EXCERPT TO READ Block Start
EXTENT-2018: Machine Learning Applied to Defect Report Analysis

Date: Jun 20, 2018

1. Defect Analysis — Key to Successful Software Product Management

Defect management is an essential part of improving the technical stability of software. It is really important because software defects cost billions of dollars in damage control [1]. That’s why software needs to be tested. On top of that, analysing defects helps determine the dependencies that are difficult to reveal by human processing capabilities alone. Defect analysis allows to provide effective quality assurance processes, but analysis is usually accompanied by several obstacles. First of all, a project can have thousands of defects, and that is hard to process them manually. Secondly, we need to not only evaluate the statistical data, but the links between different defect attributes. Machine learning can solve both problems in the best possible way.

2. Nostradamus Tool To Resolve Tasks with Various Groups of Specialists

This white paper aims to present the Nostradamus tool — a tool based on machine learning methodologies and the cumulative research of the Exactpro Research and Development Department [2,3].

Nostradamus analyses defect reports and determines important dependencies between defect attributes. Nostradamus allows to resolve tasks for different groups of specialists. QA engineers can increase the quality of defect reports using this tool. Managers can analyse the project status. System architects and developers can discover the hidden dependencies in development. Each option will now be considered separately.
EXCERPT TO READ Block End
▸ **WORK ORDER 1**
Answer these from the defect-analysis text:
(a) What two obstacles to defect analysis does it list?
(b) What is the Nostradamus tool based on?
(c) What can managers do with the tool?
▸ **WORK ORDER 2**
According to the defect-analysis text, why is defect management important, and why does software need to be tested?
DATA FOR REVIEW Block Start
S 2.333 2.661 2.709
Ge 12.574 10.222 2.753
S 2.101 6.265 3.629
S 10.709 10.998 3.673
Ge 1.204 11.405 3.715
S 11.401 6.298 3.848
Ge 5.925 12.273 3.762
S 12.006 0.231 3.934
S 13.61 3.489 3.892
S 8.081 12.696 3.957
Ge 6.205 4.921 4.116
S 8.314 8.522 4.08
Ge 1.605 4.161 4.178
S 8.39 4.719 4.403
S -0.268 9.691 4.369
S 4.638 13.921 4.477
S 5.519 2.854 4.579
S 5.318 10.297 4.612
Ge 9.44 6.684 4.697
Ge 11.422 12.558 5.086
Ge 13.087 1.751 5.189
S 5.407 6.576 5.386
Ge 3.217 6.196 5.558
S 13.376 11.991 6.013
S 8.291 1.289 6.067
Ge 8.132 13.299 6.089
S 2.54 4.162 6.21
S 0.715 1.392 6.381
S 11.486 2.453 6.562
Ge 4.791 13.462 6.648
S 9.498 7.43 6.837
S 2.486 7.842 6.889
S 2.91 12.318 6.879
S 10.087 12.655 6.906
S 13.053 5.893 6.99
S 13.547 13.664 7.206
S 6.569 12.237 7.263
S 7.014 4.059 7.619
Ge 7.174 1.858 7.889
Ge 12.417 3.952 7.916
S 5.096 1.012 7.994
Ge 11.215 6.647 8.016
S 5.72 8.399 8.251
Ge 3.756 7.489 8.679
S 10.717 4.745 9.122
S 3.815 5.301 9.081
S 0.755 11.025 9.068
Ge 2.635 12.219 9.072
S -0.203 3.302 9.228
S 11.994 8.29 9.362
S 8.577 9.359 9.431
Ge 5.919 4.669 9.471
S 8.444 1.351 9.682
S 2.564 -0.057 10.021
S 4.56 11.573 10.031
Ge 6.883 8.09 10.115
S 2.617 8.393 10.368
S 7.337 5.951 10.631
S 5.206 2.938 10.707
Ge 10.321 8.853 10.72
S 0.265 11.158 11.055
S 13.395 -0.149 11.182
Ge 7.021 1.81 11.307
Ge -0.297 4.021 11.311
S 0.023 6.206 11.255
Ge 4.08 9.789 11.253
Ge 0.544 13.357 11.389
S 11.933 3.139 11.982
S 5.972 8.9 11.973
S 10.882 10.59 12.042
S 1.371 3.089 12.448
S 9.746 7.442 12.354
S 6.448 0.02 12.485
S 7.784 3.042 13.066
Ge 0.268 1.263 13.179
S 3.251 10.583 13.162
Ge 0.542 6.581 13.366
S 1.225 13.838 13.469
S 0.071 8.75 13.633
Ge 10.083 9.26 13.65
S 2.757 6.737 13.765

A cell of the film with one added Ar (1 Ar, 34 Ge and 68 S atoms), relaxed in r2SCAN+rVV10:
103
Lattice="13.929 0.1517 0.3745 0.147 13.489 0.2666 0.3714 0.2651 14.7419" pbc="T T T"
S 8.282 0.462 0.32
Ge 8.753 6.309 0.503
Ge 6.312 1.278 0.689
S 1.334 10.827 0.933
S 12.063 2.136 1.006
S 3.115 2.816 0.978
S 10.041 7.813 1.546
S 4.703 5.807 1.718
Ge 2.662 6.698 1.796
S 13.159 8.376 2.165
S 8.3 5.022 2.283
S 1.12 0.733 2.618
Ge 0.914 9.427 2.607
S 1.285 5.188 2.695
Ge 12.847 1.046 2.796
S 5.908 1.822 2.819
S 11.863 12.618 2.817
S 11.842 5.019 2.878
Ge 9.986 6.225 3.118
S 2.815 8.412 3.209
Ge 13.373 6.528 3.379
S 7.195 8.825 3.353
S 4.864 11.7 4.139
S 8.148 12.43 4.174
S 10.712 9.799 4.268
Ge 6.181 13.498 4.328
S 6.029 7.502 4.412
S 3.156 3.011 4.483
S 0.446 10.578 4.477
Ge 6.835 10.679 4.539
Ge 1.43 1.629 4.643
Ge 12.261 11.355 4.602
S 12.081 1.782 4.784
Ar 8.704 2.616 4.858
S 9.61 6.727 5.26
S 13.553 3.025 5.473
S 13.309 7.169 5.515
Ge 11.314 8.13 5.595
S 5.819 0.986 6.077
S 2.142 13.32 6.102
S 5.483 4.695 6.182
Ge 3.437 3.847 6.524
S 11.704 12.395 6.521
Ge 6.226 8.106 6.59
S 7.225 10.074 6.662
S 1.948 5.492 6.823
Ge 3.815 0.509 6.929
S 4.099 8.593 7.143
S 11.27 8.599 7.772
S 9.597 3.911 7.869
S 7.442 6.9 8.05
Ge 11.601 10.771 8.031
S 3.237 2.316 8.135
Ge 3.089 6.905 8.144
S 4.476 12.108 8.236
Ge 6.084 5.153 8.276
S 8.357 0.449 9.021
S 13.688 10.818 9.081
S 11.957 0.756 9.317
S 12.719 4.479 9.339
S 1.465 7.93 9.315
Ge 8.516 2.631 9.354
S 4.354 5.736 9.534
S 6.442 3.385 9.58
S 10.087 11.003 9.602
Ge 13.718 12.851 9.738
Ge 10.56 4.608 9.761
Ge 3.143 11.786 9.98
S 1.578 13.452 10.281
S 1.709 4.556 10.439
S 9.833 6.61 10.388
Ge 10.254 13.086 10.413
Ge 2.55 9.437 10.567
S 4.56 8.649 10.979
S 9.768 3.029 11.144
Ge 13.509 4.617 11.428
S 7.478 10.085 11.65
S 4.443 12.31 11.738
S 3.756 2.213 12.084
Ge 5.335 10.316 12.228
S 12.879 2.647 12.323
S 13.065 6.63 12.288
Ge 2.706 4.156 12.371
Ge 10.843 6.79 12.376
S 1.357 9.972 12.399
S 10.49 13.058 12.553
S 4.323 5.574 12.914
S 10.643 8.927 12.951
Ge 8.202 12.872 13.434
Ge 8.508 9.385 13.532
S 10.196 5.238 13.837
S 1.117 4.379 13.94
S 1.409 0.577 14.063
Ge 3.47 1.49 14.161
Ge 14.054 2.555 14.223
S 7.415 7.549 14.222
Ge 2.63 9.645 14.228
S 6.81 3.544 14.396
S 4.845 10 14.374
S 2.155 7.514 14.57
Ge 4.885 4.544 14.825
S 8.593 11.036 14.933
S 5.236 13.567 14.965

A cell of the film with one added Ar (1 Ar, 34 Ge and 68 S atoms), relaxed in r2SCAN+rVV10:
103
Lattice="13.929 0.1517 0.3745 0.147 13.489 0.2666 0.3714 0.2651 14.7419" pbc="T T T"
S 8.243 0.413 0.316
Ge 8.774 6.301 0.478
Ge 6.302 1.279 0.718
S 12.011 2.155 1.009
S 3.105 2.83 1.018
S 1.496 10.857 0.988
S 10.05 7.829 1.508
S 4.728 5.805 1.734
Ge 2.694 6.711 1.832
S 13.197 8.432 2.163
S 8.336 5.027 2.272
Ge 0.962 9.456 2.627
S 1.051 0.775 2.652
S 1.295 5.207 2.699
Ge 12.781 1.101 2.827
S 11.877 5.068 2.848
S 5.992 1.858 2.859
S 11.811 12.668 2.869
Ge 10.009 6.254 3.093
S 2.828 8.401 3.275
Ge 13.399 6.575 3.37
S 7.191 8.845 3.357
S 4.862 11.73 4.138
S 8.15 12.433 4.213
S 10.726 9.823 4.266
S 6.039 7.501 4.406
Ge 6.191 13.518 4.351
S 3.117 3.005 4.5
S 0.463 10.623 4.479
Ge 6.822 10.69 4.554
Ge 12.269 11.381 4.617
Ge 1.37 1.651 4.682
S 12.004 1.852 4.809
S 9.63 6.748 5.237
S 13.497 3.061 5.516
S 13.329 7.202 5.509
Ge 11.329 8.151 5.587
S 5.81 1.003 6.096
S 2.11 13.338 6.125
S 5.455 4.705 6.173
Ge 3.415 3.849 6.534
S 11.723 12.408 6.543
Ge 6.216 8.098 6.587
S 7.202 10.072 6.674
S 1.925 5.489 6.846
Ge 3.799 0.52 6.937
S 4.086 8.578 7.139
S 9.596 3.883 7.787
S 11.279 8.602 7.767
S 7.436 6.891 8.038
Ge 11.619 10.771 8.039
S 3.23 2.322 8.152
Ge 3.081 6.897 8.158
S 4.458 12.106 8.22
Ge 6.073 5.149 8.264
S 8.358 0.439 8.912
S 13.698 10.808 9.099
S 11.963 0.752 9.33
Ge 8.514 2.615 9.281
S 12.738 4.429 9.297
S 1.472 7.92 9.348
S 4.353 5.725 9.539
S 6.447 3.376 9.553
S 10.093 10.995 9.599
Ge 10.572 4.573 9.682
Ge 13.722 12.844 9.745
Ge 3.147 11.782 9.982
S 9.842 6.568 10.329
S 1.579 13.44 10.303
S 1.712 4.518 10.444
Ge 10.221 13.095 10.364
Ge 2.578 9.428 10.579
S 4.592 8.641 10.961
S 9.778 3 11.066
Ge 13.501 4.573 11.397
S 7.506 10.071 11.602
S 4.472 12.309 11.722
S 3.734 2.189 12.131
S 13.057 6.59 12.241
Ge 5.372 10.315 12.195
S 12.866 2.621 12.328
Ge 10.836 6.741 12.325
Ge 2.685 4.138 12.394
S 1.415 9.971 12.426
S 10.383 13.146 12.505
S 4.305 5.557 12.926
S 10.644 8.88 12.886
Ge 8.127 12.844 13.428
Ge 8.519 9.354 13.483
S 10.196 5.21 13.811
S 1.095 4.38 13.957
S 1.371 0.584 14.117
Ge 3.439 1.49 14.215
Ge 14.021 2.561 14.244
S 7.428 7.521 14.189
Ge 2.707 9.659 14.248
S 4.923 10.001 14.349
S 6.796 3.531 14.401
Ar 12.557 11.429 14.509
S 2.203 7.539 14.604
Ge 4.878 4.541 14.843
S 8.611 11.001 14.89
S 5.199 13.571 15.045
DATA FOR REVIEW Block End
▸ **PROBLEM SOLUTION 1**
(a) A project can have thousands of defects, which are hard to process manually, and both the statistical data and the links between different defect attributes need to be evaluated.
(b) Machine learning methodologies and the cumulative research of the Exactpro Research and Development Department.
(c) Analyse the project status.

▸ **PROBLEM SOLUTION 2**
Defect management is important because software defects cost billions of dollars in damage control. That cost is the reason the text gives for testing software.